→ PROBLEM TO WORK ON
Which sizes or classes of database does the platform engineering passage name?

→ PASSAGE SHOWN
We took the failed-list back to the platform side, decided which of the twenty-nine were genuinely platform decisions (about twenty-three of them), wrote them into the standard property surface as defaults, and rebuilt the form. The next version had nine fields. The next test took four minutes. The platform engineer got back the time he'd been spending hand-holding form fills. The project manager was visibly relieved.

The lesson wasn't "fewer fields are better." The lesson was that the fields had been on the wrong side of a line. The line was always between business decisions and platform decisions. The platform team had drawn the line in the wrong place, exposing platform decisions because nobody had plainly said "those are ours, not theirs." The five-not-eighty-nine test surfaces the line.

When five is too few

The mirror failure is also worth naming, because I've seen it. A platform team reads the test as "fewer is better, monotonically," and ends up with a surface that has three fields on it because they collapsed every choice into the default. The user gets a database. They didn't get a small database, they got the medium one because medium was the platform's default, and they didn't have a way to override it. They didn't get a production-class database, they got dev-class because the platform decided every new request was dev until somebody said otherwise.

Five-not-eighty-nine cuts both ways. The right number of fields is the number of decisions the user actually wants to make. If the user has five real decisions, the surface has five fields. If the user has three, the surface has three. If the user has ten, the surface has ten, and that's fine, because the test isn't "minimize the surface," it's "match the surface to the decisions."

The failure mode at both ends is the same failure mode: the platform team has guessed wrong about which decisions are the user's. The fix at both ends is the same fix: ask the user, watch them work, and move the line.

Why this is the test that matters

Every methodology paper I've ever read about platform engineering eventually arrives at "be user-centric." Sure. The five-not-eighty-nine test is what user-centricity looks like operationally. It's the question you can answer in fifteen minutes that tells you whether the approach has reached the surface or stopped at the strategy deck.

If your platform passes the test, you have a decision surface and the approach is doing its job. If your platform fails the test, you have a configuration handoff in self-service clothing, and now you know what the platform team's next sprint is.

Either way, you ran the test, which is more than most platforms ever do. That's the cheapest progress you can make.

, Sid

→ PROVIDED INFORMATION
Estimates, from a fitted model

Columns: ML-estimated bandgap [electronvolts]; ML-estimated thermal conductivity κ [W/(m K)]; ML-estimated bulk modulus B [GPa]; ML-estimated ΔH_f [eV/atom]; ML-estimated shear modulus [GPa]
Na3SrZn14As11 is 0.9, 1.47, 49.2, -0.42, 24.2
Br3 Cs2 Li1 is 6.8, 0.54, 16.0, -2.0, 8.2
CuAg1.6Pt0.4S4 is 1.0, 0.72, 57, -0.20, 18.9
Mo3 O33 Pb2 Se8 is 3.2, 1.40, 35.5, -1.1, 19.4
Li0.3Pb0.7S0.05Se0.35Te0.6 is 0.50, 0.431, 29.0, -0.57, 13.0
Tl$_{0.75}$Rb$_{0.25}$PAuSe$_{3}$ is 1.8, 0.54, 23.9, -0.30, 10.5
Ge1 H4 O10 Se2 (#14) is 4.8, 2.02, 33.7, -1.1, 20.6
La2 Mn3 Sb4 Te12 is 0.32, 0.82, 38.7, -0.60, 20.2
Na2ZnS2 (Ibam) is 3.6, 2.22, 35.0, -1.2, 17.6
C2 Cs3 Ho1 O7 is 5.3, 1.05, 40.0, -2.4, 16.9
In1 Na1 S8 W2 is 2.1, 1.61, 21.2, -0.64, 10.5
Gd4 Rb2 S9 Tl4 is 2.4, 0.86, 38.2, -1.6, 22.5
Ba1 Bi1 F1 Se2 is 0.9, 1.02, 40.6, -1.9, 20.8
CsKCl2 is 8.2, 1.38, 17.1, -2.3, 8.5
Cs$_{0.03}$K$_{2.97}$Ta$_{2}$AsSe$_{11}$ is 1.6, 0.68, 18.9, -0.79, 9.8
Cs1 Nb1 O7 Te2 is 3.7, 1.05, 38.2, -1.9, 26.6
Li$_{5}$AlSe$_{3.92}$S$_{0.08}$ is 3.7, 2.34, 35.7, -1.4, 20.0
In1 Sb2 Te4 is 0.41, 0.61, 35.1, -0.22, 16.7
As4 Na7 Ta1 is 1.2, 1.38, 25.9, -0.59, 14.1
Fe1 In1 Mo2 O7 is 1.5, 3.17, 110, -1.9, 40.5
Na3 Os2 S4 Sc3 Se6 is 0.9, 1.54, 46.0, -1.2, 20.8
Cd$_{0.33}$Hg$_{0.67}$Te (#216) is 0.22, 1.08, 41.2, -0.27, 14.6
Zn$_{0.48}$Mg$_{0.52}$Ga$_{2}$Se$_{4}$ is 2.6, 2.13, 45.9, -0.9, 22.9
As4 Mn3 Na2 O12 is 3.5, 2.19, 65, -1.8, 31.9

Estimates from a network trained on simulations for known or invented materials (not calculations).

We ran ML-r²SCAN on Ca2NiAl in Pmm2 and found that its imaginary part of the interband dielectric function at 1.25 eV is 17.7.
We ran ML-r²SCAN on Y18Ti9Zn4In3Pd2 in Pmm2 and found that its imaginary part of the interband dielectric function at 1.25 eV is 30.8.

ML-r2SCAN+rVV10 predicts that LiSrZnAlSe4 in P4/nbm has a shear modulus of 25.2 GPa.
ML-r2SCAN meta-GGA gives Y₃RuIn₃Ge₂ in No. 189 a shear modulus of 56 GPa.
ML-r2SCAN+rVV10 predicts that SrCaAl₂Au₂ in No. 123 has a shear modulus of 28.5 GPa.
ML-r2SCAN meta-GGA predicts that Al₁₆SnSi₁₅ in No. 146 has a shear modulus of 44.5 GPa.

At the ML-r2SCAN meta-GGA level, Mo8AgZn3 (space group P4) shows a resistivity times mean free path along worst axis of 38.1 ×10⁻¹⁶ Ω m².

At the ML-r2SCAN meta-GGA level, Ca6P5 (space group C2/m) shows a resistivity times mean free path along worst axis of 102 ×10⁻¹⁶ Ω m².

At the ML-r2SCAN meta-GGA level, BaLa3Mn8Si2Rh6 (space group Amm2) shows a resistivity times mean free path along worst axis of 72 ×10⁻¹⁶ Ω m².

At the ML-r2SCAN meta-GGA level, YNiMg (space group P-6m2) shows a resistivity times mean free path along worst axis of 14.9 ×10⁻¹⁶ Ω m².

Estimates, from a fitted model

ML-estimated band gap [electron-volts]
zinc tetraphosphide 1.12
Ag3OBr0.1I0.9 (space group #221) 1.24
InSb0.99N0.01 0.13
Pr2Pb2S5 1.43
Na0.94K0.06ErTe2 2.23
SrCu(OH)4·H2O (space group #13) 3.25
W2Sc3Er3O15 3.65
SnRb2P2Se6 2.01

Crystal	Space group	Case	Theory	Remark	Result
Ag4Te2PdS2	R-3m	-	ML-r2SCAN	-	estimated bandgap 0.00 eV
MgHfSe3	P-31m	Hf vacancy, in the growth that favours it most	ML-r2SCAN+rVV10 with HSE06 band edges	further charges may be stable	formation energy with the Fermi level at midgap 2.18 eV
# Surrogate-model predictions for known or invented materials

Calculations on amorphous S-Ge-Se (30 at.% Ge and 24 at.% Se, balance S) with ML-DFT-r2SCAN (remark: a learned potential made the glass) yield a low-frequency dielectric constant of 6.60.

With an ML model of the study of a defect (r2SCAN, against HSE06's band edges), we obtain for the point defect Al_i in Sr3Ga3SbSi2O14 (space group P321) (remark: further charges may be stable) a defect formation energy for a midgap Fermi level, minimized over the allowed atomic chemical potentials of 2.95 eV.

With ML-DFT-HSE06, we obtain for the (101) surface plane of ZrTiO4 (zirconium titanate) (space group I4_1/a) (from the bulk band edges) an ionization potential of 7.06 eV.

Calculations on MoMn2Ir intermetallic (space group I-4m2) with ML-DFT-r2SCAN yield a bulk modulus K of 181 GPa.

→ WRITTEN ANSWER
small, medium, production-class, dev-class